DG: On Animals I was the prime musical force. Roger was the motivator and
lyric writer.
The Wall
The loss of 2m [pounds] in investments led the band into tax exile in the
South Of France in 1978, to record a double concept album whih proved to be
their Rogerest project yet. While there, the Pink Floyd Mark 2 partnership
finally started to dissolve.
DG: I still think some of the music is incredibly naff, but The Wall is
conceptually brilliant. At the time I thought it was Roger listing all the
things that can turn a person into an isolated human being. I came to see
it as as one of the luckiest people in the world issuing a catalogue of
abuse and bile against people who'd never done anything to him. Roger was
taking more and more of the credits. In the songbook for this album against
Comfortably Numb it says Music by Gilmour and Waters. It shouldn't. He did
the lyrics. I did the music. I kept finding hundreds of little things like
that. Shouldn't bitch, but one does feel unjustly done.
NM: The recording was very tense, mainly because Roger was starting to go
a bit mad. This was the record when he fell out badly with Rick. Rick has
a natural style, a very specific piano style, but he doesn't come up with
pieces easily, or to order. Which is a problem when other people are
worrying about who did what and who should get the credit. There was even
talk of Roger and Dave elbowing me out and carrying on as a duo. There were
points during The Wall when Roger and Dave were really carrying the thing.

Your assignment - According to the text about the recording of The Wall, in which year did the loss of investments lead the band into tax exile in the South Of France?

Information shown -
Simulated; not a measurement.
{"material": "F-43m CdTe(111)B on P2₁2₁2₁ BaSiO₃(001)", "family": "junctions of semiconductors and insulators", "design": {"substrate": "BaSiO3", "film": "CdTe", "fit": 1}, "method": "One abrupt interface between two stoichiometric slabs in vacuum, at 0 K, with the film strained to the substrate. Indices are on the axes of each space group's standard setting. Each crystal was relaxed beforehand in r²SCAN+rVV10 in VASP. The learned potential PET-MAD ranked its faces and endings, and with D3 chose the arrangement, and but for magnetic metals and some other magnets set the film's thinning and inner displacements and each slab's far face, which DFT holds as they are. r²SCAN+rVV10 in our DFT code (PAW, 480 eV, dipole correction) relaxed up to 6 Å on each side of the interface, and the same atoms of each slab alone, for up to three pairs of endings. The values are those of the pair with the highest work of separation less the cost of its two cuts, which is the potential's less what the bare slabs gain in DFT. Band edges are those of the unstrained bulk crystals in HSE06, plus any spin–orbit shift from r²SCAN in VASP, lined up by the atoms' potentials in each slab's middle, and followed to the interface along any field there.", "check_against_measurements": {"summary": "The valence offsets were compared with published measurements on 103 pairs, whatever face was measured, and the conduction offsets on 40, many of them derived from measured gaps. They were 0.91 and 0.93 eV off (root mean square). Half of the valence offsets were within 0.38 eV, but 19 missed by over 1 eV, and the worst by 3.9 eV. Sorted afterwards, those with a face that is said to be made neutral by a partly filled plane, or with a warning of a field, did no better than predicting no change, and those with a gap of over 6 eV were about 1.2 eV off. The work and the dipole are unchecked. About a fifth of the library was added after this comparison: most of its magnets, ordered alloys and semimetals, every crystal of over 24 atoms, and those with Pr, Nd or a noble gas.", "properties": {"valence offset": {"bar": "missed, with a mean error in a change of 0.92 eV, against a bar of 0.35 and 1.76 for predicting no change", "least_change_taken_as_resolved": "0.95 eV"}, "conduction offset": {"bar": "missed, with a mean error in a change of 0.70 eV, against a bar of 0.35 and 1.42 for predicting no change", "least_change_taken_as_resolved": "0.95 eV"}}}, "known_limit": "Our DFT code often warns that a k-mesh, which is shifted off Γ, lacks the crystal's symmetry. For 107 bulk crystals with that warning, the HSE06 gaps were within 0.1 eV of VASP's. Its effect on the slabs is untested.", "warnings": ["Nothing tests how far the two crystals would react in time, or whether this interface could be grown. Other faces, endings or oxygen contents can give very different values."], "caution": "Some of these results are doubtful; 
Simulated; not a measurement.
{"formula": "Nb2CTeS", "space_group": "P3m1", "property": "phonon-limited electrical resistivity", "method": {"name": "Harmonic phonons and their coupling to the electrons by linear response in r²SCAN, without spin–orbit coupling, and then the Boltzmann equation, whose result our own script scales to the converged plasma energy", "program": "dft", "known_error": "In our tests it gave 0.35 to 1.6 times the measured resistivities of 37 compounds, and typically 0.85 times."}, "notes": ["Te and S are ordered here on sites with like surroundings, over which a real sample may mix them at random. The resistivity is the ordered model's. Scattering by disorder is left out, and can far outweigh the phonons', so the disordered alloy's may be many times higher.", "The mesh of phonons stands for a supercell 15 Å wide. The electrons' smearing of 0.4 eV, with which the phonons were calculated, can hide a weak charge-density wave. For the sums over the Fermi surface, the phonons and their coupling were interpolated onto a much denser mesh.", "The resistivity that is given without an axis is the inverse of the conductivity's mean over directions, the mean free path is a mean too, and the plasma energy a root mean square.", "In our tests on 20 superconductors, λ in r²SCAN was typically 1.5 times the value inferred from experiment."], "caution": "Some of these results are doubtful; see the notes after them.", "structure": {"cell": {"a": 3.339, "c": 9.181}, "sites": [["Nb", "1a", 0, 0, 0], ["Nb", "1b", "1/3", "2/3", 0.2499], ["C", "1c", "2/3", "1/3", 0.1303], ["Te", "1a", 0, 0, 0.4785], ["S", "1b", "1/3", "2/3", 0.8269]], "relaxed_in": "r²SCAN+rVV10", "starting_structure": "a calculated one from the Open Quantum Materials Database"}, "values": {"resistivity_300K_microohm_cm": 140, "resistivity_by_axis_300K_microohm_cm": {"a": 96, "c": 1700}, "resistivity_rise_300K_percent_per_K": 0.38, "resistivity_77K_microohm_cm": 19, "resistivity_of_8nm_wire_along_best_of_three_axes_300K_microohm_cm": 130, "current_weighted_mean_free_path_300K_nm": 4.1, "drude_lifetime_300K_fs": 9.6, "electronic_thermal_conductivity_by_wiedemann_franz_300K_W_per_m_K": 5.2, "plasma_energy_eV": 1.9, "plasma_energy_by_axis_eV": {"a": 2.3, "c": 0.56}, "root_mean_square_fermi_speed_1e6_m_per_s": 0.31, "states_of_both_spins_at_fermi_level_per_eV_per_atom": 0.27, "electron_phonon_coupling_lambda": 0.47, "transport_electron_phonon_coupling": 0.5, "phonon_energy_below_which_half_of_the_transport_coupling_lies_meV": 18, "phonon_energy_below_which_half_of_the_resistivity_at_77K_lies_meV": 17}, "ground_state": {"method": "r²SCAN+rVV10", "program": "dft", "energy_above_hull_meV_per_atom": 5, "magnetic_order": "none"}, "notes_on_the_results": {"notes": ["The ground state is a semimetal, whose bands overlap by under 0.5 eV, so the values depend strongly on where the functional puts the bands' edges. Two such crystals that we compared with measurements got only about a third of their measured resistivities.", "The values aren't for the structure given, but for the one to which it relaxes again in r²SCAN without dispersion forces, where its volume is 3.0% larger.", "The density of states is averaged over much less than 0.1 eV, and a mean over that range differs from it.", "In μΩ cm, the resistivity is 1207 times the transport coupling, λ_tr, over the square of the plasma energy in eV, times 0.93 for how fully 300 K excites the phonons, and times 0.90 for the rest: the current favours the states that scatter least, and the bands change within kT of the Fermi level. The rise with temperature and the value at 77 K are by Ziman's formula, which at 77 K lay 10 to 80% above the full Boltzmann equation in our tests.", "The wire is a square one along a, the best of three directions at right angles, whose walls scatter every electron diffusely. Wires in other directions may differ: in our two tests on cubic metals, they gave up to 7% more in NiAl, and about twice as much in ReO₃.", "The mean free path isn't scaled to the converged plasma energy, and its convergence with the mesh for the Fermi surface wasn't checked. With an eighth of the points on the mesh for the Fermi surface, the resistivity comes out within 1%, and the wire's differs by 1%. The full mesh's density of states is within 3% of the converged one. The phonons' own mesh wasn't refined. At q = (0, 0, 0.5) and q = (0.5, 0, 0.5) in the reciprocal axes of the cell that is given, where a distortion would double the primitive cell, the phonons are merely interpolated, so an instability there could be missed."]}, "run_times": {"this_property": ["r²SCAN single point (5 atoms, 144 k-points): 6 s on 4 vCPUs (Intel Xeon).", "r²SCAN relaxation (5 atoms, 484 k-points, 7 steps): 21 s on 4 vCPUs (Intel Xeon).", "r²SCAN relaxation (5 atoms, 1,125 k-points, 4 steps): 12 s on 16 vCPUs (Intel Xeon).", "r²SCAN DFPT electron–phonon coupling with its ground state, Boltzmann resistivity and Eliashberg equations (5 atoms, 288 k-points, 36-point q-mesh, 7,776-point fine k- and q-mesh): 28 min on 60 vCPUs (Intel Xeon).", "Together these used 28 vCPU-hours."]}}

Reply to the exercise - 1978